WORK REQUEST |
Beginning with the opening line, set down each line of the material below exactly, stopping once the line with "HSE06 gives ZrAl₂" is done.

INPUT |
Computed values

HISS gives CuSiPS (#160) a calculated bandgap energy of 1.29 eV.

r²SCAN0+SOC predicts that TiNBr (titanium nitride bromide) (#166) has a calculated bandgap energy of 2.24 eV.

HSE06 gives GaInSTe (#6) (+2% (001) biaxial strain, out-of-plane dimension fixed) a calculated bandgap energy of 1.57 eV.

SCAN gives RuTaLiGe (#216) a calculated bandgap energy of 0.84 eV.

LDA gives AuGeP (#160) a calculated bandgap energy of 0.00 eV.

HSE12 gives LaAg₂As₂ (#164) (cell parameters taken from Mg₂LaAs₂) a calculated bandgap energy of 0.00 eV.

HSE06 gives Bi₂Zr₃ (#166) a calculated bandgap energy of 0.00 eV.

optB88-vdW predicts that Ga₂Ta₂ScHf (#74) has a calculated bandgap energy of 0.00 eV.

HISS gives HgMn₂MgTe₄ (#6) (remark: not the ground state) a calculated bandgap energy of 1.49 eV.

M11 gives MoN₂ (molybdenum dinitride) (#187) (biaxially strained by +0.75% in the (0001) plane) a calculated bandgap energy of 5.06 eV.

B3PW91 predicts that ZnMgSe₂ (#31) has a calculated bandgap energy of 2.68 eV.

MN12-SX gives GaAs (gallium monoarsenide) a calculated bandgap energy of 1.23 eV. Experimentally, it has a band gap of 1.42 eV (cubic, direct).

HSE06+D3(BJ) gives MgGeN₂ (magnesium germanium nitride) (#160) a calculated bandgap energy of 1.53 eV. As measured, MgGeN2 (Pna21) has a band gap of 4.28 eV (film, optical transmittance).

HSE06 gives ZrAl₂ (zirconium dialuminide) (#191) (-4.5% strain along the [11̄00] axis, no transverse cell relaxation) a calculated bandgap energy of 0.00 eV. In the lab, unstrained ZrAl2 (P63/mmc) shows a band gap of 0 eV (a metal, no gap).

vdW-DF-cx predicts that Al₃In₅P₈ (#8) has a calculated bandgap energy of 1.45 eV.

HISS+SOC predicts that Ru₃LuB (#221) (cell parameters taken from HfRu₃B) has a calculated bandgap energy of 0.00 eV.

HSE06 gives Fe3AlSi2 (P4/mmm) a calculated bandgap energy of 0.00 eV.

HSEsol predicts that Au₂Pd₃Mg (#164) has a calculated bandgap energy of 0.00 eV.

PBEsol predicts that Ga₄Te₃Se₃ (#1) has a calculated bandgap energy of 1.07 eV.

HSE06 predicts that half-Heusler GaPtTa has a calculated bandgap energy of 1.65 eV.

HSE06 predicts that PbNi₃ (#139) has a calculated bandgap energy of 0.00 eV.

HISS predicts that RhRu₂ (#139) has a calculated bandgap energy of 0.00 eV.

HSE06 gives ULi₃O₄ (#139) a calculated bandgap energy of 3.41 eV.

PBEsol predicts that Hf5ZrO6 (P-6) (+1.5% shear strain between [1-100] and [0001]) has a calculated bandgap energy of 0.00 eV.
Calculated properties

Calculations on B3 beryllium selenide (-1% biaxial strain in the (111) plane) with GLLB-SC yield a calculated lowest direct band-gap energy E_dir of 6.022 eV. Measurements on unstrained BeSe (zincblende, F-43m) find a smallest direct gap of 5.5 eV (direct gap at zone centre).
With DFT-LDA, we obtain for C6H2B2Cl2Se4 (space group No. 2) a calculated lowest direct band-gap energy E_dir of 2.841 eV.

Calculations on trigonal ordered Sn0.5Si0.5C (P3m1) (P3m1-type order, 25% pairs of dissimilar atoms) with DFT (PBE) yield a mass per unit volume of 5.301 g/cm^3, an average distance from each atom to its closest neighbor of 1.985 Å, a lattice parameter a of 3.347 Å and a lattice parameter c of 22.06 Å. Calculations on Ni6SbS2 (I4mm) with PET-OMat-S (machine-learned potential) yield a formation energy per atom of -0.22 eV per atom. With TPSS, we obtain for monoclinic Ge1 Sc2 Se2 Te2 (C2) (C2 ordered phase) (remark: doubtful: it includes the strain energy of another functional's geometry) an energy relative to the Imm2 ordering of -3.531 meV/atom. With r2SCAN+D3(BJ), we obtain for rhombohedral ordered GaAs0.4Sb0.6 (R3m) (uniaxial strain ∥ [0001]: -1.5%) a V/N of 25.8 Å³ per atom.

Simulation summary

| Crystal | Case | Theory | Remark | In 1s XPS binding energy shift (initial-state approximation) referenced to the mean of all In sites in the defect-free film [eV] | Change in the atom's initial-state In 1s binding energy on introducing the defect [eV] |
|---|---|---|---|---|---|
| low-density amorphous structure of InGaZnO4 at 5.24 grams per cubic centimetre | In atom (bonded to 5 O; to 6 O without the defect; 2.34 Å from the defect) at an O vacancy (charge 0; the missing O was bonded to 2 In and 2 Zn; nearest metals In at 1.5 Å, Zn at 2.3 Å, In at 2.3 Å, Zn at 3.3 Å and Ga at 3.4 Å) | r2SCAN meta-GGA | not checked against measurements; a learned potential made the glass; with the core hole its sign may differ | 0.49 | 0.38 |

ANSWER TO THIS PROBLEM |
Computed values

HISS gives CuSiPS (#160) a calculated bandgap energy of 1.29 eV.

r²SCAN0+SOC predicts that TiNBr (titanium nitride bromide) (#166) has a calculated bandgap energy of 2.24 eV.

HSE06 gives GaInSTe (#6) (+2% (001) biaxial strain, out-of-plane dimension fixed) a calculated bandgap energy of 1.57 eV.

SCAN gives RuTaLiGe (#216) a calculated bandgap energy of 0.84 eV.

LDA gives AuGeP (#160) a calculated bandgap energy of 0.00 eV.

HSE12 gives LaAg₂As₂ (#164) (cell parameters taken from Mg₂LaAs₂) a calculated bandgap energy of 0.00 eV.

HSE06 gives Bi₂Zr₃ (#166) a calculated bandgap energy of 0.00 eV.

optB88-vdW predicts that Ga₂Ta₂ScHf (#74) has a calculated bandgap energy of 0.00 eV.

HISS gives HgMn₂MgTe₄ (#6) (remark: not the ground state) a calculated bandgap energy of 1.49 eV.

M11 gives MoN₂ (molybdenum dinitride) (#187) (biaxially strained by +0.75% in the (0001) plane) a calculated bandgap energy of 5.06 eV.

B3PW91 predicts that ZnMgSe₂ (#31) has a calculated bandgap energy of 2.68 eV.

MN12-SX gives GaAs (gallium monoarsenide) a calculated bandgap energy of 1.23 eV. Experimentally, it has a band gap of 1.42 eV (cubic, direct).

HSE06+D3(BJ) gives MgGeN₂ (magnesium germanium nitride) (#160) a calculated bandgap energy of 1.53 eV. As measured, MgGeN2 (Pna21) has a band gap of 4.28 eV (film, optical transmittance).

HSE06 gives ZrAl₂ (zirconium dialuminide) (#191) (-4.5% strain along the [11̄00] axis, no transverse cell relaxation) a calculated bandgap energy of 0.00 eV. In the lab, unstrained ZrAl2 (P63/mmc) shows a band gap of 0 eV (a metal, no gap).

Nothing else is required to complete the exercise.